Once the match process was done, 6381 tracks out of 11143 were available in iCloud. The nest step was to seed the remaining tracks – all 4876 of them. That was around 11GB of data that was uploaded to iCloud and it took a few hours.
Interestingly the upload never seemed to complete. There was no network traffic but iTunes Match was still trying to upload…something. I think the service got stressed on that first Friday and that’s what I was seeing. I also saw a couple of tweets saying the service had been suspended. 24 hours later and when I relaunched iTunes the Match service spent some time and this time it finally completed. I’m not sure how long this took but I eventually had all of my tracks available in iCloud. Great. Now what?
First test was how Match works on iOS. I grabbed my iPad and enabled iTunes Match and got a message that my music library on this device would be replaced. From other podcasts and forums I’d seen, this meant the iPad music would be wiped and I’d start again.

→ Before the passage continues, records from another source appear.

3C-SiC (F-43m), under uniaxial strain of +2% in the [110] direction, other dimensions fixed
functional: LDA
hole mass (harmonic mean over directions): 0.513 m_e
energy relative to the unstrained cell: 6.472 meV/atom
uniaxial stress, positive in tension: 10.10 GPa
measured: unstrained SiC (3C, F-43m): hole mass = 0.45 m_e

NaNbS2 (P63/mmc)
functional: PBEsol
calculated smallest direct gap: 1.398 eV

ordered In0.5Ga0.5N (R3m)
functional: PET-OMat-S (machine-learned potential)
volume: 13.9 Å³/atom

Mg2GeO4 (Fd-3m)
functional: LDA
mean electron effective mass: 0.33 m_e

PtCu3 (Pm-3m)
functional: PBE
volume: 12.9 Å³/atom

InAlN2 (P3m1)
functional: PBE
formation energy: -0.65 eV/atom

alpha-Sn (Fd-3m), uniaxial strain ∥ [110]: -2.4%
functional: PET-OMAD-S (machine-learned potential)
energy relative to the unstrained cell: 3.395 meV/atom
uniaxial stress, positive in tension: -1.278 GPa

CaPd2P2 (I4/mmm)
functional: PBEsol
volume: 16.3 Å³/atom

First-principles data

## (2×1)-reconstructed Si(100) with each dimer atom capped by a single H compared with amorphous SiO<sub>2</sub> bearing 4.1 OH/nm², initial uptake of Mo(CO)6 with no inhibitor, precursor partial pressure 10 Pa
transition-state theory on rev-vdW-DF2//r2SCAN+rVV10 (no better than guessing on published processes) results
remark: this method missed its lab check on sticking probabilities; first steps on ideal surfaces, not a film's selectivity; one patch of a glass that a learned potential made; the slab has a lower form; this approach missed its lab check on selectivity
base-10 logarithm of the ratio of uptake rates on H-passivated Si versus SiO<sub>2</sub> at 150 °C: -5.0
base-10 logarithm of the ratio of uptake rates on H-passivated Si versus SiO<sub>2</sub> at 250 °C: -3.8
base-10 logarithm of the ratio of uptake rates on H-passivated Si versus SiO<sub>2</sub> at 350 °C: -3.0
| Formula | Space group | Case | Functional | Result |
|---|---|---|---|---|
| wurtzite BP | P63mc | +1.6% uniaxial strain along [0001] | DFT-r2SCAN | energy relative to the unstrained cell 4.191 meV/atom; uniaxial stress, positive in tension 7.292 GPa |
| CuIrHf | Cmcm | -0.8% biaxial strain parallel to (010) | PET-OMat-S (machine-learned potential) | energy relative to the unstrained cell 1.642 meV/atom; mean in-plane stress, positive in tension -2.083 GPa |
| Sn₂BaTl₂Te₄ | C2/m | -1.5% uniaxial strain parallel to [010] | DFT-r2SCAN | energy relative to the unstrained cell 1.063 meV/atom; uniaxial stress, positive in tension -0.619 GPa |
| Ga₃InN₃As | Cm | +2% biaxial strain parallel to (010) | GFN1-xTB (tight binding) | energy relative to the unstrained cell 6.046 meV/atom; mean in-plane stress, positive in tension 2.925 GPa |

Calculated properties

Task: estimate the PET-MAD-S 1.6 (machine-learned potential) result for Li2CuSn (F-43m) (remark: without LO-TO splitting).
Answer: top optical phonon 387 cm-1

Q: What does DFT (r2SCAN) give for B-type Sc2O3 (uniaxially strained by +0.75% along [001]) (remark: without LO-TO splitting)?
A: The top optical phonon is 680 cm-1.
Experiment gives unstrained Sc2O3 (Ia-3) a highest zone-centre phonon of 669 cm⁻¹ (powder, Raman).

Q: What does r²SCAN+rVV10 give for Hf2SnPtS8 (P3m1) (remark: without LO-TO splitting)?
A: The top optical phonon is 367 cm-1.

Q: What does PET-OMAD-S (machine-learned potential) give for BeCd2S3 (I-4m2) (remark: without LO-TO splitting)?
A: The top optical phonon is 521 cm-1.

Task: estimate the PET-OMAD-S (machine-learned potential) result for GaAl2BSb4 (Pm) (remark: without LO-TO splitting).
Answer: top optical phonon 511 cm-1

Task: estimate the DFT (LDA) result for MgAuGa (F-43m) (remark: without LO-TO splitting).
Answer: top optical phonon 246 cm-1

Q: What does DFT-PBEsol give for hexagonal La2O3 (P-3m1) (remark: without LO-TO splitting)?
A: The top optical phonon is 439 cm-1.
As measured, it has a highest zone-centre phonon of 408 cm⁻¹ (single crystal, Raman spectroscopy).

Q: What does DFT-PBEsol give for CsAsS2 (R-3m) (remark: without LO-TO splitting)?
A: The top optical phonon is 272 cm-1.

Q: What does DFT-PBEsol give for GaBNP (P3m1) (remark: without LO-TO splitting)?
A: The top optical phonon is 1028 cm-1.

Task: estimate the hybrid DFT (HSE06) result for MnAl (Pm-3m) (-1.6% equibiaxial strain in (110)) (remark: without LO-TO splitting).
Answer: top optical phonon 306 cm-1

Task: estimate the DFT (r2SCAN) result for Pb2CdSn2S5 (R-3m) (+0.75% biaxial strain in the (0001) plane) (remark: without LO-TO splitting).
Answer: top optical phonon 240 cm-1

Q: What does r²SCAN+D3(BJ)-ATM give for ScCu2GaO4 (P-3m1) (remark: without LO-TO splitting)?
A: The top optical phonon is 759 cm-1.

Computed values

Mg2Co3Ga [P63/mmc], (10-10) surface, 4.2 Å film by DFT (PBEsol) → magnetic moment 0.6 μB per atom
VSnS4 [No. 13], free-standing 2D crystal, 2 ML by rVV10 → magnetic moment 0.2 μB per atom
VAl5 [No. 182] by DFT (PBEsol) → magnetic moment 0.1 μB per atom
MnNi3 [No. 139], (100) face, 3.5 Å slab by DFT (PBEsol) → magnetic moment 1.5 μB per atom
Hf2CrN3 [No. 71], (001) face, 18.4 Å slab by HSE06 hybrid DFT → magnetic moment 0.5 μB per atom
Cr3Fe2Ir4 [No. 71] by mBEEF (remark: not the ground state) → magnetic moment 1.3 μB per atom
Mn6FeCo5 [No. 71], (001) face, 5.9 Å slab by HISS → magnetic moment 2.9 μB per atom
L21 TaCo2Al, (110) face, 6.2 Å slab by DFT (PBEsol) → magnetic moment 0.0 μB per atom
V2MnBr6 [C2/m] by PBEsol+SOC (remark: not the ground state) → magnetic moment 1.2 μB per atom
Ti3Co3RuAl [No. 20] by DFT (PBEsol) → magnetic moment 0.2 μB per atom
fcc Ni by r2SCAN meta-GGA → magnetic moment 0.7 μB per atom; vs measured: saturation moment per atom = 0.604 μB (fcc)
NbVW2O10 [No. 5] by DFT (PBEsol) → magnetic moment 0.1 μB per atom
V2OH2F2 [C2/c] by HISS → magnetic moment 0.6 μB per atom
HfMoO4 [No. 65] by r2SCAN meta-GGA → magnetic moment 0.3 μB per atom
EuH2 [No. 62] by mBEEF → magnetic moment 2.3 μB per atom
UNCl [No. 129], (100) face, 11.4 Å slab by r2SCAN meta-GGA → magnetic moment 0.7 μB per atom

Calculated properties

Crystal	Symmetry	System	Functional	E_vac − E_CBM [eV]
Mg2CdN2	I4/mmm, No. 139	(110) surface plane, 6.6 Å thin film	GGA-PBEsol	3.76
Ta2CuRuNi2Ga2 [C222] (fixed V2CuRuNi2Ga2 cell) was studied in r2SCAN meta-GGA, where its lowest optical phonon at the zone centre (negative if imaginary) equals 63.85 cm⁻¹.
Within WC, KAgAcScSe4 [P2/m] is found to have a mean electron effective mass of 0.54 m_e.
Within DFT (PBEsol), Pd3InCu2 [P-3m1] is found to have a volume of 14.7 Å³/atom.
Pd3AgCu2 [P-3m1] (+2.4% shear deformation between [11-20] and [0001]) was studied in PET-OMat-S (machine-learned potential), where its energy relative to the unstrained cell equals 1.202 meV/atom and its shear stress equals 1.080 GPa.
Al3BN4 [P-43m] (+0.5% biaxial strain parallel to (110)) was studied in r2SCAN meta-GGA, where its lowest optical phonon at the zone centre (negative if imaginary) equals 348.4 cm⁻¹, its mean electronic relative permittivity equals 4.502 and its long-wavelength refractive index (mean over directions) equals 2.122.
InGaS2Se [Cm] was studied in DD-RSH-CAM, where its calculated smallest direct gap equals 1.916 eV.
Within DFT-LDA, Ru2Si [Fm-3m] is found to have a volume of 14.1 Å³/atom.
Within DFT (PBEsol), TiVC2 [R-3m] (remark: without LO-TO splitting) is found to have a highest zone-center phonon frequency of 745 cm-1.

However the music that had been sync’d to the iPad remained in place and eventually (20 mins or so) my whole library was displayed with cloud icons next to those tracks that were available to download. Playlists are also sync’d via iCloud and you can make changes to the playlists from any device and those changes will be saved across all devices. After some digging, this excellent article from Macworld explains the replacing/supplementing issue – If your iOS device was synced to a music library you’ve connected to iTunes Match, it will only supplement your currently synced content, leaving already-synced songs alone and adding iCloud download icons for those that haven’t been added to your device. If it’s synced with music not in your iTunes Match collection, however, all of that will be replaced.
Download speed over wifi is great, 3G – mileage will vary as expected. The tracks will start playing before they are fully downloaded. It’s not streaming, but pretty close. If I’m honest though, how often am I going to want to download tracks when I’m away from my Mac? I can see it happening the odd time but thats about it.

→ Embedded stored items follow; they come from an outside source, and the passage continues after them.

First-principles data

Crystal, Symmetry, Case, Theory, Result
Sr₂CdO₃, Immm, -, DFT (LDA), effective mass of electrons 0.30 mₑ
VPt₃Zn₂, P4/mmm, -, AM05, computed band gap 0.00 eV
Cd₄HgSSe₄, R3m, under biaxial strain of +0.8% in the (0001) plane, DFT-PBEsol, energy relative to the unstrained structure 0.957 meV per atom; half-trace of the in-plane stress tensor (compression negative) 0.693 GPa
Ba2Zn3, P-3m1, -, PET-OMat-S (machine-learned potential), E_f -0.17 eV per atom
TaB, Cmcm, +4.5% shear strain between [100] and [010], rev-vdW-DF2, mean density of states in a window of roughly ±0.2 eV centred on EF 0.210 states/eV per atom; average Fermi velocity 6.509 10⁵ m/s; energy relative to the unstrained structure 17.00 meV per atom; shearing stress (τ) 10.79 GPa
ordered In₀.₇₅Al₀.₂₅Bi, R3m, -, OFR2, mean density of states in a window of roughly ±0.2 eV centred on EF 0.057 states/eV per atom
ordered AlP₀.₂₅Sb₀.₇₅, R3m, -, DFT-PBEsol, E_f -0.18 eV per atom
Cs₂Li₂SeTe, P4mm, -, DFT-PBEsol, elastic Debye temperature θD 168.1 K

HSE run on tetragonal protactinium chloride PaCl4(001) surface [No. 141], 9.4 Å film finished: total magnetic moment per atom = 0.20 μB per atom
HSE run on trigonal cesium cadmium thallium chloride CsCdTlCl6(11-20) surface [No. 149], 13.6 Å film finished: conduction band minimum below the vacuum level = 4.77 eV
r2SCAN+SOC run on MoPtNi2 [Pnma], Au substituting for Pt, 1 in 8 (remark: doubtful: it includes the strain energy of another functional's geometry) finished: substitution energy = 1.09 eV
r²SCAN run on CuAl2-type Ta2Ni [No. 140] finished: cell parameter a = 6.190 Å, cell parameter along the c axis = 4.841 Å; vs experimental value: a = 6.197, c = 4.86 Å (diffraction)
SevenNet-0 (machine-learned potential) run on trigonal platinum arsenide PtAs [No. 164], neutral Va_{As}, 36-atom cell, As-rich finished: defect formation enthalpy ΔH_f = 1.30 eV
r²SCAN run on monoclinic ordered In0.8Al0.2P0.4As0.6 [No. 8] finished: cell parameter a = 7.268 Å, unit-cell edge length b = 4.197 Å, cell parameter along the c axis = 17.35 Å
MACE-MPA-0 (machine-learned potential) run on Al6PAs4Sb [Pm], Ge substituting for Sb, 1 in 4 finished: substitution energy = 0.59 eV
GGA-PBEsol run on trigonal Na-Bi compound Na3Bi [No. 165], Si_{Bi}, 1 in 6 finished: substitution energy = 2.38 eV
EAM (force field) run on tetragonal Ti-Fe-Pd compound Ti3Fe2Pd [No. 123] (remark: without LO-TO splitting) finished: highest-frequency Γ mode without LO–TO splitting = 264 cm⁻¹
MACE-MPA-0 (machine-learned potential) run on tetragonal Pt-Pd-Sn compound PtPd9Sn2 [No. 123], Pb_{Sn}, 1 in 8 finished: substitution energy = 0.94 eV
LDA run on tetragonal Au-In compound Au2In(101) surface [No. 140], 9.1 Å film finished: N(E) within ~0.2 eV of E_F = 0.341 states/eV per atom
r2SCAN+D3(BJ)-ATM run on rhombohedral bismuth gallium oxide BiGaO3 [No. 148] finished: formation energy from the elements = -1.66 eV atom⁻¹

DFT results

| compound | space group | system | theory | calculated maximum gap around the Fermi energy [eV] | calculated electronic gap between occupied and empty levels [eV] |
|---|---|---|---|---|---|
| ordered Mg0.375Cd0.125Zn0.5O | P3m1, trigonal | neutral Vac_{O} center (site 3 of 8), simulation box of 48 atoms | HSE06 | 2.155 | 2.155 |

{"formula": "ordered Mg0.5Cd0.5I2", "sg": "C2/m", "case": "atomically thin sheet, 4 layers", "xc": "r2SCAN+D4", "theoretical band gap Eg [eV]": 2.8}
{"formula": "W2Ni intermetallic", "sg": "I4/mmm", "xc": "RPBE", "theoretical band gap Eg [eV]": 0.0}
{"formula": "W2Mo intermetallic", "sg": "Fmmm", "case": "(001) surface, 13.5 Å film", "xc": "PW91+SOC", "theoretical band gap Eg [eV]": 0.0}
{"formula": "MgHgSe2", "sg": "P3m1", "xc": "PBE+D3", "theoretical band gap Eg [eV]": 0.4}
{"formula": "PbO (lead oxide)", "sg": "P4/nmm", "case": "atomically thin sheet, 1 layer", "xc": "r2SCAN+rVV10", "theoretical band gap Eg [eV]": 3.2, "expt.": "bulk PbO (tetragonal, P4/nmm): band gap = 1.9 eV (indirect)"}
{"formula": "3C-SiC", "sg": "F-43m", "xc": "r2SCAN meta-GGA", "theoretical band gap Eg [eV]": 1.7, "expt.": "band gap = 2.4 eV (beta)"}
{"formula": "BiSb3Te6", "sg": "Pm", "case": "sheet, 2 layers", "xc": "HSE06 hybrid DFT", "theoretical band gap Eg [eV]": 0.7, "expt.": "bulk BiSb3Te6 (alloy, R-3m): band gap = 0.17 eV (FTIR absorption edge)"}
{"formula": "TaMoS4 (tantalum molybdenum sulfide)", "sg": "Pmmn", "case": "atomically thin sheet, 1 layer", "xc": "LDA (VWN)", "theoretical band gap Eg [eV]": 0.0}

Compound & Space group & System & Theory & Remark & Calculated band gap [eV] & measured \\
\hline
RbCrF6 & R-3 & (11-20) surface, 7.5 Å film & PBEsol & - & 0.00 & - \\
vanadium aluminum oxide (VAlO3) & P21/m, no. 11 & (100)-oriented surface, film thickness 4.9 Å & PBEsol+U & not the ground state & 1.25 & - \\
indium gold zirconium telluride (InAuZrTe3) & P21/m, no. 11 & (010)-oriented surface, film thickness 4.1 Å & HSE06 & - & 1.74 & - \\
SrMgSn intermetallic & Pnma, no. 62 & (100)-oriented surface, film thickness 16.2 Å & r²SCAN+rVV10 & - & 0.00 & - \\
GeBi2Se4 & Cm, no. 8 & - & SCAN+rVV10 & - & 0.34 & - \\
arsenic triselenide & P-3m1, no. 164 & - & HSE06+D3 & - & 0.93 & As2Se3 (phase not stated): optical gap 1.78 eV (single crystal, 298 K, photon energy where absorption coefficient is 100 cm-1) \\
Ti5Ru4Ga intermetallic & P4/mmm, no. 123 & (110)-oriented surface, film thickness 6.5 Å & PBEsol & - & 0.00 & - \\
lutetium thallium fluoride (Lu2TlF7) & Cmmm, no. 65 & (100)-oriented surface, film thickness 3.4 Å & HSE06 & - & 6.84 & - \\
MgLaRu intermetallic & P-62m, no. 189 & (10-10)-oriented surface, film thickness 6.3 Å & HSE06 & - & 0.00 & - \\
Fe8Al3 & R-3m & (10-11) surface, 10.3 Å film & PBEsol & - & 0.00 & - \\
CoPTe & P21/c & (010) surface, 8.7 Å film & HSE06 & doubtful: the run may have ended in a false, metastable or unconverged electronic or spin state & 0.00 & - \\
LaBiO2Te & P21/m, no. 11 & - & HSE06 & - & 2.10 & - \\
Ti3Ru intermetallic & Cmcm, no. 63 & (010)-oriented surface, film thickness 13.3 Å & HSE06 & - & 0.00 & - \\
CsRbH2Cl4 & I422, no. 97 & (100)-oriented surface, film thickness 10.7 Å & HSE06 & - & 6.37 & - \\
PdPt2Ni5 & Cmmm & - & r²SCAN & - & 0.00 & - \\
Mo3Al8 intermetallic & C2/m, no. 12 & (100)-oriented surface, film thickness 4.5 Å & HSE06 & - & 0.00 & - \\
Sn2Ge3SeTe4 & R3m, no. 160 & (11-20)-oriented surface, film thickness 6.5 Å & r²SCAN & doubtful: the cell's symmetry or starting geometry may have kept it from a lower structure & 0.77 & - \\
Sc5Ir4In intermetallic & P4/mmm, no. 123 & (110)-oriented surface, film thickness 4.4 Å & HSE06 & - & 0.00 & - \\
calcium magnesium ruthenium oxide (CaMgRu2O6) & P312, no. 149 & - & LDA & not the ground state & 0.00 & - \\
Sr2MnO3F & P4/nmm & (100) surface, 5.7 Å film & HSE06 & not the ground state; doubtful & 1.00 & - \\
AuAg2 intermetallic & Immm, no. 71 & (100)-oriented surface, film thickness 7.1 Å & WC & - & 0.00 & - \\
platinum zinc aluminum silicide (Pt2Zn4AlSi) & P-6m2, no. 187 & - & r²SCAN & - & 0.00 & - \\
Ni5Al3 intermetallic & Pbam, no. 55 & (100)-oriented surface, film thickness 4.9 Å & HSE06 & - & 0.00 & - \\
PdNiGeSi & Pmc21, no. 26 & (010)-oriented surface, film thickness 5.9 Å & PBEsol & - & 0.00 & - \\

Simulation summary

Formula & Symmetry & Method & Remark & net magnetic moment μ [μ_B/atom] \\
\hline
Ga$_{3}$Zn$_{2}$Li$_{2}$P$_{5}$ & I$\bar{4}$m2 & r2SCAN+rVV10 & - & 0.0 \\
PtRb$_{2}$H$_{2}$I$_{2}$ & Pmm2 & r2SCAN+rVV10 & - & 0.0 \\
CdPtSc & I4mm & DFT-r2SCAN & - & 0.0 \\
Ba$_{2}$SeO$_{5}$ & I4mm & DFT-r2SCAN & - & 0.0 \\
Ti$_{2}$BiTlO$_{6}$ & P4/mmm & r2SCAN+rVV10 & - & 0.0 \\
Zr$_{2}$Sc$_{3}$Cs$_{3}$S$_{10}$ & Cm & r2SCAN+rVV10 & - & 0.0 \\
GeSbAsO$_{6}$ & P312 & DFT-HSE06 & - & 0.0 \\
Zr4Tc3Pt & Im-3m & DFT-r2SCAN & - & 0.0 \\
Ba$_{5}$Nd$_{6}$O$_{23}$B$_{6}$ & R3m & DFT-r2SCAN & 4f moments left out & 0.0 \\
NaSb$_{3}$O$_{4}$I$_{2}$ & P1 & DFT-r2SCAN & - & 0.0 \\
TcNb$_{3}$Cs$_{2}$O$_{12}$ & R3m & BEEF-vdW & - & 0.0 \\
Ti$_{3}$B$_{4}$C & R$\bar{3}$m & DFT-r2SCAN & - & 0.0 \\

With Match up and running the next job was to replace my old crummy tracks with spiffy good quality 256Kbps AAC versions. I created the following playlist (hat tip Macworld) which highlighted the tracks available to download that were of better quality than I currently had.
Many of my tracks were ripped from CD and I stuck at 192Kbps at the time. I also had quite a few albums acquired form less honest sources that were of low quality. I selected a couple of test albums, held down the option key and clicked delete. I sent the albums to trash but kept them on iCloud. I setup a second playlist that showed music on iCloud and not on local machine, selected both albums and clicked Download. Thirty seconds later I had two albums refreshed at a higher quality but most importantly my ratings and played count were retained from the old files. With that test concluded, and safe in the knowledge I had backed up everything, I selected all files of a lower quality, deleted them and then kicked off the download.
I them went out for the morning.
On my return iTunes had finished – 6548 tracks downloaded which is just over 53GB in total. Boom.
Is it worth it?
So thats iTunes Match. If I’m being harsh it’s the new form of Apple tax – replacing the yearly subscription that was MobileMe with iTunes Match. However it’s a service that delivers an upgrade to the quality of your music, gives you legitimate copies of your music irrespective of source (when it was announced in June 2011 I couldn’t believe it was the case) and allows you to download your music from anywhere in the world without leaving your machine running at home…or needing to carry it all with you.
One final benefit is that your music collection is backed up to the cloud. In event of a hard drive loss you can download your full music library to an existing or brand new machine. Compared to the Amazon S3 costs, that alone is worth £21 a year for me.
For me it’s highly recommended – just make sure you’ve taken a backup before proceeding just in case.